What Your Organization Must Do
- →Audit all deployed agentic AI systems to map which tools, APIs, and external systems each agent can access, and revise permissions to enforce least-privilege.
- →Assign unique identity credentials to each agent instance and update authentication infrastructure to support per-agent tokens and scoped API keys.
- →Configure centralized logging to capture all tool calls, external system interactions, and access events for every agent, and define retention periods consistent with audit requirements.
- →Define and document the categories of actions that require human approval checkpoints, and build those approval gates into agent workflow designs before deployment.
- →Update AI vendor and third-party integration contracts to require conformity with agentic AI traceability and access control provisions where external agents are procured or embedded.
- →Incorporate agentic AI-specific risk criteria into the organization's existing AI risk register and governance committee review cadence.
Playbook Guidance
Step-by-step implementation guidance for compliance teams.
Frequently Asked Questions
- Is the IMDA Agentic AI Governance Framework legally binding for companies operating in Singapore?
- No, the framework is voluntary. However, IMDA intends it to inform procurement decisions and future regulatory expectations in Singapore, so organizations operating in sectors with existing AI-related regulatory oversight should treat conformance as a practical risk management priority rather than an optional exercise.
- When does the IMDA Model AI Governance Framework for Agentic AI take effect?
- The framework has a listed effective date of May 28, 2026, and is currently in draft review. Organizations should monitor IMDA communications for finalization, but compliance officers are advised to begin gap assessments now given the lead time required for authentication and logging infrastructure changes.
- Does this framework apply to organizations using third-party agentic AI tools or only to those building their own agents?
- The framework applies to AI deployers as well as developers, which means organizations embedding third-party agentic AI into their workflows are in scope. Practical guidance explicitly requires updating vendor and integration contracts to ensure procured or embedded agents conform to traceability and access control provisions.

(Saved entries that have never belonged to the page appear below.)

A fitted model's guesses

crystal  symmetry  system  theory  remark  result
Ba6Al2Cu2Pd3Br14  P21/c  neutral Br vacancy defect, μ_Br at the Br-rich limit  ML-r2SCAN+rVV10  -  energy of formation 3.11 eV
Cs3TlSc2S6  C2/m  (131) surface  ML-r2SCAN  -  IP 4.46 eV
In0.0625Al0.9375As0.6875P0.3125/Ga0.4375Al0.5625As heterojunction, pseudomorphic on GaAs(001)  -  -  ML-HSE06 + SOC  this method failed a lab check  conduction-band offset (Al0.5625Ga0.4375As minus In0.0625Al0.9375As0.6875P0.3125) 0.32 eV
InAl5  I4/mcm  -  ML-r2SCAN, from the Fermi surface  -  average plasma frequency 8.89 eV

Surrogate-model predictions for possibly hypothetical materials (not first-principles results):

Formula; Symmetry; Case; Functional; Vacuum work function [eV]
Al2IrSc; Cmcm, #63; (010) slab; ML-DFT-r2SCAN; 3.2
Cu6Si; R-3m, #166; (10-14) slab; ML-DFT-r2SCAN; 4.7
Sc2PdNi; Fm-3m; (111) surface; ML-DFT-r2SCAN; 3.2
PuPaK2Se4; P2/m, #10; (11-1) slab; ML-r2SCAN+rVV10; 2.6
CuY; I41/amd, #141; (101) slab; ML-DFT-PBEsol; 2.9
NbLu2B5; Cmcm, #63; (010) slab; ML-DFT-r2SCAN; 3.4
CrNi2Se4; P-1, #2; (11-1) slab; ML-DFT-r2SCAN; 5.4
ZnFe3; Pm-3n, #223; (100) slab; ML-DFT-r2SCAN; 4.2
Ni5FeV2; Pbam, #55; (110) slab; ML-DFT-r2SCAN; 4.4
Nb3Si; P42/n, #86; (100) slab; ML-DFT-r2SCAN; 3.9
Ba2Sr6In; Pm; (001) surface; ML-DFT-PBEsol; 2.5
OsCu2Hf3B3; P2/m, #10; (110) slab; ML-DFT-r2SCAN; 3.9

# Approximate values from a learned model for materials that may not exist (not first-principles results)

At the ML-r2SCAN level, AuZr2Ge (P21/m) shows a formation energy of -0.7 eV/atom.
At the ML-r2SCAN level, the YIn3/N-terminated diamond(001) interface shows an interface energy of 2.4 J/m².
At the ML-r2SCAN+rVV10 level, 82ZrO2-14WO3-4SnO2 glass (mol%) (remark: a learned potential made the glass) shows a formation energy of -3.3 eV/atom.
According to ML-r2SCAN, Na6Ca3Mg3Zr2F26 (P21/c) has a predicted band gap of 7.3 eV.
According to ML-r2SCAN, V4YLa3O16 (P3) has a static dielectric constant of 17.
At the ML-r2SCAN+rVV10 level, Zr29Te40As31 glass (remark: a learned potential made the glass) shows a density of 5.5 g/cm³.
According to ML-r2SCAN on a learned potential's paths, Sr interstitial migration in Nb4Sr5O15 (P-3c1) (ion charge: 2, path: the easiest) has a migration barrier of 0.4 eV.
According to ML-r2SCAN+rVV10, non-crystalline Sb30Ga70 (remark: a learned potential made the glass) has a density of 5.8 g/cm³.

Learned estimates of DFT results for known or invented materials (not first-principles results)

ML-r2SCAN+rVV10 gives Rb<sub>2</sub>(SH)Br [P2<sub>1</sub>/m] (at 300 K) an anharmonic phonon line width in % of frequency (heat-capacity-weighted average) of 6.80. ML-r2SCAN predicts that Cd<sub>4</sub>MgFe<sub>3</sub>O<sub>12</sub> [R-3m] has a Curie–Weiss temperature of 335 K. ML-r2SCAN predicts that Hf<sub>5</sub>OsAu<sub>6</sub> [Immm] has a lowest-energy plasmon of 13.2 eV. ML-r2SCAN+rVV10 and r2SCAN predicts that BiSbTe<sub>3</sub> [P2<sub>1</sub>/m] has an average LO phonon energy of 14.1 meV.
crystal	theory	remark	result
SiGe (Ge fraction 0.1875)/SiGe (Ge fraction 0.40625) on Si0.25Ge0.75(001)	ML-HSE06 + SOC	this method failed a lab check	conduction-band edge of Si0.59375Ge0.40625 above that of Si0.8125Ge0.1875 0.2 eV
Hg0.375Mg0.625Te/Hg0.6875Zn0.3125Se0.0625Te0.9375 on CdTe(001)	ML-HSE06 + SOC	this method failed a lab check	conduction-band edge of Hg0.6875Zn0.3125Se0.0625Te0.9375 above that of Hg0.375Mg0.625Te -0.8 eV
InGaAs (In fraction 0.5)/InAlAs (In fraction 0.875) on InP(001)	ML-HSE06 + SOC	this method failed a lab check	conduction-band edge of In0.875Al0.125As above that of In0.5Ga0.5As 0.0 eV
ZnCdSe (Zn fraction 0.3125)/Al0.75Ga0.25As0.375Sb0.625 on InP(001)	ML-HSE06 + SOC	this method failed a lab check	conduction-band edge of Al0.75Ga0.25As0.375Sb0.625 above that of Zn0.3125Cd0.6875Se 1.0 eV
Al0.4375Ga0.5625As/GaAs on InP(001)	ML-HSE06 + SOC	this method failed a lab check	conduction-band edge of GaAs above that of Al0.4375Ga0.5625As -0.4 eV
SiGe (Ge fraction 0.90625)/InGaAs (In fraction 0.0625) on Si0.5Ge0.5(001)	ML-HSE06 + SOC	this method failed a lab check	conduction-band edge of In0.0625Ga0.9375As above that of Si0.09375Ge0.90625 -0.1 eV
InGaSb (In fraction 0.25)/InAlP (In fraction 0.875) on In0.75Al0.25As(001)	ML-HSE06 + SOC	this method failed a lab check	conduction-band edge of In0.875Al0.125P above that of In0.25Ga0.75Sb -0.3 eV
In0.3125Ga0.6875As0.25Sb0.75/InAlAs (In fraction 0.9375) on In0.25Ga0.75As(001)	ML-HSE06 + SOC	this method failed a lab check	conduction-band edge of In0.9375Al0.0625As above that of In0.3125Ga0.6875As0.25Sb0.75 -0.6 eV
AlP/In0.0625Al0.0625Ga0.875P on Ge(110)	ML-HSE06 + SOC	this method failed a lab check	conduction-band edge of In0.0625Al0.0625Ga0.875P above that of AlP 0.3 eV
SiSn (Sn fraction 0.03125)/HgMgS (Hg fraction 0.5) on Ge(110)	ML-HSE06 + SOC	this method failed a lab check	conduction-band edge of Hg0.5Mg0.5S above that of Si0.96875Sn0.03125 -0.3 eV
In0.25Ga0.75As/MgSe0.9375Te0.0625 on In0.5Ga0.5As(001)	ML-HSE06 + SOC	this method failed a lab check	conduction-band edge of MgSe0.9375Te0.0625 above that of In0.25Ga0.75As 0.9 eV
AlAs0.75P0.125Sb0.125/In0.875Ga0.125As0.1875P0.8125 on In0.9375Al0.0625As(110)	ML-HSE06 + SOC	this method failed a lab check	conduction-band edge of In0.875Ga0.125As0.1875P0.8125 above that of AlAs0.75P0.125Sb0.125 -0.6 eV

A neutral missing Te atom (V$_{\mathrm{Te}}$) in HgS$_2$Te in C2/m (Te-rich limit) was studied in ML-r2SCAN+rVV10, where its E$_f$ equals 0.90 eV.
Within ML-r2SCAN+rVV10 with HSE06 band edges, TaSi$_2$(0001) on Te(10$\bar{1}$0) (remark: this method failed a lab check) is found to have an n-type SBH of 0.35 eV.
Cr substituting for Zn (Cr$_{\mathrm{Zn}}$) in SSe$_2$Zn$_3$ in Cc was studied in ML-r2SCAN with HSE06 band edges (remark: further charges may be stable), where its transition level ε(0/-) measured from the VBM equals 2.27 eV.
Within ML-r2SCAN+rVV10 with HSE06 band edges, monolayer phosphorene on CoSi2(111) (remark: this method failed a lab check) is found to have an n-type SBH of 0.56 eV.
Sb on Te's site in CdZn2BeTe4 in Cm (in the growth that favours it most) was studied in ML-r2SCAN+rVV10 with HSE06 band edges (remark: further charges may be stable), where its midgap formation energy equals 0.24 eV.
Within ML-r2SCAN+rVV10, Te/Y site exchange in Mo$_6$Te$_8$Y in R$\bar{3}$ (charge: 0) is found to have a defect formation energy E$_{form}$ of a closely spaced antisite pair of 3.35 eV.
The (100) surface plane of B$_3$CoW$_3$ in Cmcm was studied in ML-DFT-r2SCAN, where its work function φ equals 4.57 eV.
PdTeSe in P3m1 was studied in ML-rev-vdW-DF2, where its predicted bandgap energy equals 0.00 eV.
Cr$_2$K$_3$NaO$_8$ in P$\bar{1}$ was studied in ML-r2SCAN+U, where its hole effective mass equals 12.0 m₀.
CaKO$_3$Tb in C2/m was studied in ML-DFT-r2SCAN, where its formation energy equals -3.05 eV per atom.
Within ML-HSE06, on the structure from r2SCAN, Ac$_3$BrNb$_2$O$_{16}$Sc$_2$V$_2$ in P$\bar{1}$ is found to have an electronic dielectric constant of 4.48.
Within ML-DFT-r2SCAN, Li2TeO3 in P-1 is found to have an electron effective mass m* of 1.47 m₀.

# Values estimated by a neural network for possibly hypothetical materials

[ML-r2SCAN] amorphous Co–Fe–B (67 at.% Co, 19 at.% Fe and 14 at.% B) (remark: a learned potential made the glass): mass density = 8.3 g/cc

Compound & Symmetry & Case & Theory & Antisite pair formation energy (nearby sites) [eV] \\
\hline
Ba$_8$Pu$_{16}$Al$_9$ & Imma & Al/Ba site exchange, charge: 0 & ML-r2SCAN & 1.43 \\
Y2RuIrGe2 & Pmc21 & Y and Ru on each other's sites, charge: 0 & ML-r2SCAN & 2.89 \\
ScOSe & I4/mmm & O/Se site exchange, charge: 0 & ML-r2SCAN & 3.17 \\
Al$_{27}$P$_{26}$N & F-43m & Al/P site exchange, charge: 0 & ML-r2SCAN & 4.21 \\
Pu$_2$Se & P-3m1 & Pu/Se site exchange, charge: 0 & ML-r2SCAN+rVV10 & 4.66 \\
SnPdGe & P-62m & Pd and Sn on each other's sites, charge: 0 & ML-r2SCAN & 1.05 \\
Hf3VB2Te7Pt3 & P-62m & Pt and V on each other's sites, charge: 0 & ML-r2SCAN & 1.91 \\
Ge$_3$Ag & Pm-3m & Ag/Ge site exchange, charge: 0 & ML-r2SCAN & 0.10 \\
La$_4$V$_3$Co$_8$Ni & Pm-3m & Co/V site exchange, charge: 0 & ML-r2SCAN & 0.53 \\
ScPtP & P-6m2 & Pt/Sc site exchange, charge: 0 & ML-r2SCAN & 4.92 \\
CaNiO$_2$ & R-3m & Ca/Ni site exchange, charge: 0 & ML-r2SCAN & 1.32 \\
Lu$_5$Tl$_2$O$_{12}$ & Immm & Tl/Lu site exchange, charge: 0 & ML-r2SCAN & 0.69 \\
Ba$_5$Ce$_2$GeO$_{10}$ & P4/mmm & Ba/Ge site exchange, charge: 0 & ML-r2SCAN & 3.34 \\
La$_9$Te$_2$ & Cmc2$_1$ & La/Te site exchange, charge: 0 & ML-r2SCAN & 1.43 \\
Sr$_2$MgGa$_2$Sn$_2$Pd$_2$ & P6$_3$/mmc & Pd/Sr site exchange, charge: 0 & ML-r2SCAN & 2.95 \\
LaCu$_2$O$_4$ & C2/c & Cu/La site exchange, charge: 0 & ML-r2SCAN & 3.91 \\
HfTi$_5$Zn$_5$ & C2/m & Hf/Ti site exchange, charge: 0 & ML-r2SCAN & -0.04 \\
stannite Ag$_2$CdSnS$_4$ & - & Cd/Ag site exchange, charge: 0 & ML-r2SCAN & 0.16 \\
CdSn$_2$Sb$_2$ & R-3m & Sn/Sb site exchange, charge: 0 & ML-r2SCAN & 0.35 \\
Dy$_3$Mn$_2$Si$_3$ & Cmcm & Dy/Mn site exchange, charge: 0 & ML-r2SCAN & 2.22 \\
Sb$_2$Sr$_4$O$_9$ & Pbam & Sb/Sr site exchange, charge: 0 & ML-r2SCAN+U & 3.25 \\
ordered NiGe$_{0.75}$Si$_{0.25}$ & P2$_1$/m & Ge/Si site exchange, charge: 0 & ML-r2SCAN & 0.02 \\
SrBAsO$_5$ & P3$_1$21 & As/B site exchange, charge: 0 & ML-r2SCAN & 2.84 \\
Ca$_2$AsO$_3$N & Pnma & N/O site exchange, charge: 0 & ML-r2SCAN & 1.04 \\
ordered ReSe1.5S0.5 & P-6m2, hexagonal & S–Se antisite pair, charge: 0 & ML-r2SCAN+rVV10 & -0.11 \\
Ba$_8$Pd$_2$In & C2/m & In/Pd site exchange, charge: 0 & ML-r2SCAN & 0.48 \\
Cr$_3$Pt$_5$ & Ibam & Pt/Cr site exchange, charge: 0 & ML-r2SCAN & 0.70 \\
SnMgO$_2$ & C2/m & Sn/Mg site exchange, charge: 0 & ML-r2SCAN+U & 1.64 \\
ErSeF & P4/nmm & F/Se site exchange, charge: 0 & ML-r2SCAN & 2.71 \\
NbNi$_4$Pt & F-43m & Pt/Ni site exchange, charge: 0 & ML-r2SCAN & 0.60 \\
Hf$_3$Al$_3$Ga$_8$FeSi$_3$ & P1 & Hf/Fe site exchange, charge: 0 & ML-r2SCAN & 1.11 \\
Zr$_2$Rh & I4/mmm & Rh/Zr site exchange, charge: 0 & ML-r2SCAN & 2.36 \\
ML-r²SCAN+rVV10 with HSE06 band edges predicts that Au(100) on top of BAs(110), fit 3 (remark: this method failed a lab check) has an Ec − EF at the interface of 1.35 eV.
ML-r²SCAN+rVV10 with HSE06 band edges predicts that P63/mmc Mo2GaC(0001) on Cmc21 Si2N2O(110) (remark: this method failed a lab check) has an Ec − EF at the interface of 3.63 eV.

Task: estimate the ML-r²SCAN result for orthorhombic Ca2O3 (Fdd2).
Answer: birefringence 0.075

Estimates, from a fitted model

For each compound: ML-estimated static dielectric constant ε(0); ML-estimated shear modulus [GPa]
Cu₀.₇₇Sr₀.₂₃MnO₃ is 23.3 110
Na₀.₉₃₆K₂.₁₈₄VO₄ is 7.5 17
ScNO₃ is 8.8 29
ErTiNbO6 is 25.5 72
Ba1.92Nd0.04Ce0.04MgGe1.8Si0.2O7 is 8.9 38
Co₂TiS₄ is 30.7 49
La₆MoO₁₂ is 26.2 53
EuBi2Se4Br is 32.8 18
RbCeSbWS₈ is 13.9 11
SmScSe3 is 21.4 33
Ge₃(CrO₃)₄ is 11.5 110
Ti₃Si₂Ag₄W₆O₃₀ is 26.7 45
Cs0.2Rb0.8NdNb2O7 (Pmc21) is 56 52
Ho2Pt2O7 is 13.4 90
BaSr₂Si₂O₇ is 10.9 43
Nd3SbO7 is 22.3 77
Estimates, from a fitted model

ML-estimated compression modulus [GPa]
C19La15O14 [P2_1/c, no. 14] 88
Ba2Ge3Mg4O16Si2 87
Ca0.97Ti0.52Si1.5O4.7Se0.3 113
HgI0.98Si0.02 16.7
Pb4S15 25.5
AlK3S3 23.3
BeCu4S10V2 41.1
SrCaCo4As4 [P4/mmm] 63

# Values estimated by a neural network for materials that may not exist

[an ML model of a dielectric-dependent hybrid with spin–orbit coupling] β-Al1.5In0.5O3/β-In0.25Ga1.75O3 heterojunction on β-Al0.25In0.5Ga1.25O3(010) (remark: this method failed a lab check): valence band offset of the first layer with respect to the second layer = -0.2 eV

Approximate values from a learned model (not simulated directly):

Within ML-r2SCAN shifted to the HSE06 gap, Ca3Mn3Se2S3O [#36] is found to have a real refractive index (589 nm) of 2.40.
Within ML-r²SCAN, Be2OS [#122] is found to have a square of the maximum thickness-mode electromechanical coupling factor of 0.71 %.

# Properties predicted by machine learning for real and hypothetical materials (not calculations)

ordered BaSe0.25S0.75 [C2/m, monoclinic] | ML-GW (G0W0@HSE06) | estimated band gap Eg 3.99 eV
FrY(SeO4)2 [C2/m, monoclinic] | ML-HSE06 | estimated band gap Eg 5.97 eV
Mg2TlCo4AgAu4 [R-3m, rhombohedral] | ML-GW (G0W0@HSE06) | estimated band gap Eg 0.15 eV
CuCd(SO3)2 [P2_1/c, monoclinic] | ML-HSE06 | estimated band gap Eg 3.47 eV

- How does the IMDA Agentic AI Framework differ from the original IMDA Model AI Governance Framework?
- The original framework establishes broad AI governance principles for Singapore. This extension specifically addresses autonomous agent architectures, adding concrete controls for scoped access, per-agent authentication, tool call logging, and human approval checkpoints that are absent from the foundational document.
- What specific authentication requirements does the IMDA Agentic AI Framework impose on deployed agents?
- The framework requires per-agent identity tokens and scoped API keys so that actions can be attributed to a specific agent instance. This means organizations cannot rely on shared service accounts or pooled credentials for agentic systems and must update identity and access management infrastructure accordingly.
- What types of agent actions require a human approval checkpoint under this framework?
- Human approval is required before agents execute actions that are high-stakes, financially material, or difficult to reverse. Organizations must define and document which action categories meet these thresholds and build approval gates into agent workflow designs prior to deployment.